Farro or Kamut Salad
Cooked grains are ideal candidates for main course salads
because theyre filling and provide a neutral base for other livelier and more assertive ingredients. Use either farro or Kamut in this salad and only the most flavorful tomatoes.

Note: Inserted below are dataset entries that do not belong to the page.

Simulation summary

r²SCAN+rVV10 run on rhombohedral NdS2Tl (R-3m, rhombohedral) finished: mean on-site force constant Φ_ii of Tl = 26 N/m, mean on-site force constant Φ_ii of Nd = 127 N/m, mean on-site force constant Φ_ii of S = 82 N/m
r²SCAN + spin-orbit coupling run on monoclinic CdCuGaS3 (Cm, monoclinic) (remark: The undoped crystal's own electrons and holes change the coefficient by 10 μV/K or more up to 10¹⁸ per cm³ at 600 K and up to 10¹⁹ at 900 K, and the second set's often at heavier doping and lower temperature too. Those values, of which some even have their sign reversed, hang on the gap, and on giving electrons and holes the same relaxation time. r2SCAN usually makes a gap too narrow. HSE06 gives these bands a gap of 1.42 eV) finished: n_i at 600 K = 1.5e+17 cm^-3, n_i at 900 K = 1.7e+18 cm^-3
DFT (r2SCAN) run on CaSnV2O8 (C2/m) finished: formation enthalpy = -2.58 eV atom⁻¹
DFT (r2SCAN) run on hexagonal Ga3Tb (P63/mmc, hexagonal) finished: average Tb vibrational frequency ω_av = 102 cm⁻¹, average Ga vibrational frequency ω_av = 140 cm⁻¹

Simulation summary

With DFT (LDA), we obtain for ScGa2Al2N5 in R3m (at 10 GPa) a hole conductivity effective mass (directional harmonic mean) of 0.671 m_e.
Calculations on cubic Cs₂PbGeI₆ in Fm3̄m (+2% equibiaxial strain in (001)) with vdW-DF-cx yield a hole conductivity effective mass (directional harmonic mean) of 0.080 m_e.
Calculations on w-aluminium nitride (+1% strain applied along the [0001] axis) with DFT-PBE yield a hole conductivity effective mass (directional harmonic mean) of 0.666 m_e.
Calculations on hexagonal ordered W₀.₅Mo₀.₅S₂ in P6̄m2 (+0.5% equibiaxial strain in (0001)) with DFT (LDA) yield a hole conductivity effective mass (directional harmonic mean) of 0.650 m_e.
Calculations on rhombohedral ordered Ga₀.₅Al₀.₅P in R3m (+2% equibiaxial strain in (112̄0)) with PBE+D3(BJ) yield a hole conductivity effective mass (directional harmonic mean) of 0.268 m_e.
With DFT-PBEsol, we obtain for a nanosheet of ordered In₀.₇₅Ga₀.₂₅Se (+2% in-plane biaxial strain) a hole conductivity effective mass (directional harmonic mean) of 3.277 m_e, an E_strain of 5.728 meV/atom and a mean normal membrane stress (tension positive) of 1.367 N/m.
Calculations on Mo2SSe3 in P-3m1 with PBE+D3(BJ) yield a hole conductivity effective mass (directional harmonic mean) of 0.927 m_e.
Calculations on rhombohedral SrLa₂TiO₆ in R32 with LAK yield a hole conductivity effective mass (directional harmonic mean) of 3.703 m_e.
Calculations on rhombohedral ordered In₀.₄Ga₀.₆P in R3m with AM05 yield a hole conductivity effective mass (directional harmonic mean) of 0.215 m_e.
Calculations on BaPbHf2O6 in Amm2 with DFT-PBE yield a hole conductivity effective mass (directional harmonic mean) of 1.618 m_e.
With DFT-PBEsol, we obtain for orthorhombic AgLiTe in Pnma (remark: doubtful) a hole conductivity effective mass (directional harmonic mean) of 0.369 m_e.
Calculations on niningerite (magnesium monosulfide) (biaxially strained by +2% in the (001) plane, cell otherwise fixed) with DFT (LDA) yield a hole conductivity effective mass (directional harmonic mean) of 0.478 m_e, an E_strain of 8.128 meV/atom and an average of the two in-plane principal stresses (tension taken as positive) of 3.664 GPa.
With DFT (LDA), we obtain for rhombohedral Ga₅AlN₆ in R3 (-1.6% equibiaxial strain in (0001)) a hole conductivity effective mass (directional harmonic mean) of 0.518 m_e.
Calculations on AgLi3Se2 in R-3m with DFT (r2SCAN) yield a hole conductivity effective mass (directional harmonic mean) of 0.600 m_e.
With GFN1-xTB (tight binding), we obtain for orthorhombic GaB₃N₃P in Pmm2 (pressurized to 4 GPa) a hole conductivity effective mass (directional harmonic mean) of 0.627 m_e.
With DFT (r2SCAN), we obtain for orthorhombic Y₂NBr₃ in Ibam a hole conductivity effective mass (directional harmonic mean) of 0.666 m_e.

formula	case	method	remark	vertical level above valence band (charge 0 to +1) [eV]	vertical level below conduction band (charge 0 to +1) [eV]	vertical level above valence band (charge 0 to -1) [eV]	vertical level below conduction band (charge 0 to -1) [eV]
a-TeO$_2$	H interstitial defect, averaged over sites	hybrid DFT (HSE06)	this method missed its lab check; a learned potential made the glass	1.01	2.92	3.38	0.53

For a vegan version, omit the hard-boiled eggs.
- 1 cup uncooked farro or kumat, rinsed or soaked in cold water for one hour
- 4 cups water
- 2 tsp. salt
- ¼ cup extra virgin olive oil, or as needed
- ¼ cup red wine vinegar, or as needed
- Salt and freshly ground black pepper to taste
- ½ cup chopped red onion or more to taste
- ½ cup chopped celery or fennel
- ½ cup chopped red bell pepper
- ½ cup diced seeded cucumber
- 2 cups diced seeded tomatoes
- 1 cup cooked beans or lentils
- 2 Tbs. chopped flat-leaf parsley
- 4 Tbs. chopped fresh basil or mint
- 2 chopped hard-boiled eggs for garnish
- To prepare farro, cook grains, covered, in 4 cups lightly salted water over medium-low heat. Start checking for doneness after 15 minutes. If not all the water has been absorbed, drain farro in a strainer and cool. Kamut will take 45 to 50 minutes to soften.
- Season with olive oil, vinegar, salt and pepper. Fold in diced red onion, chopped red pepper, celery or fennel, diced cucumbers, tomatoes and beans. Add chopped parsley, basil or mint. Garnish with chopped hard-boiled eggs.
Salads based on raw foods dressed with vinaigrette are best paired with Sauvignon Blanc. To highlight the crisp freshness of the cucumber, bell pepper and tomato, try Casa Lapostelle Sauvignon Blanc.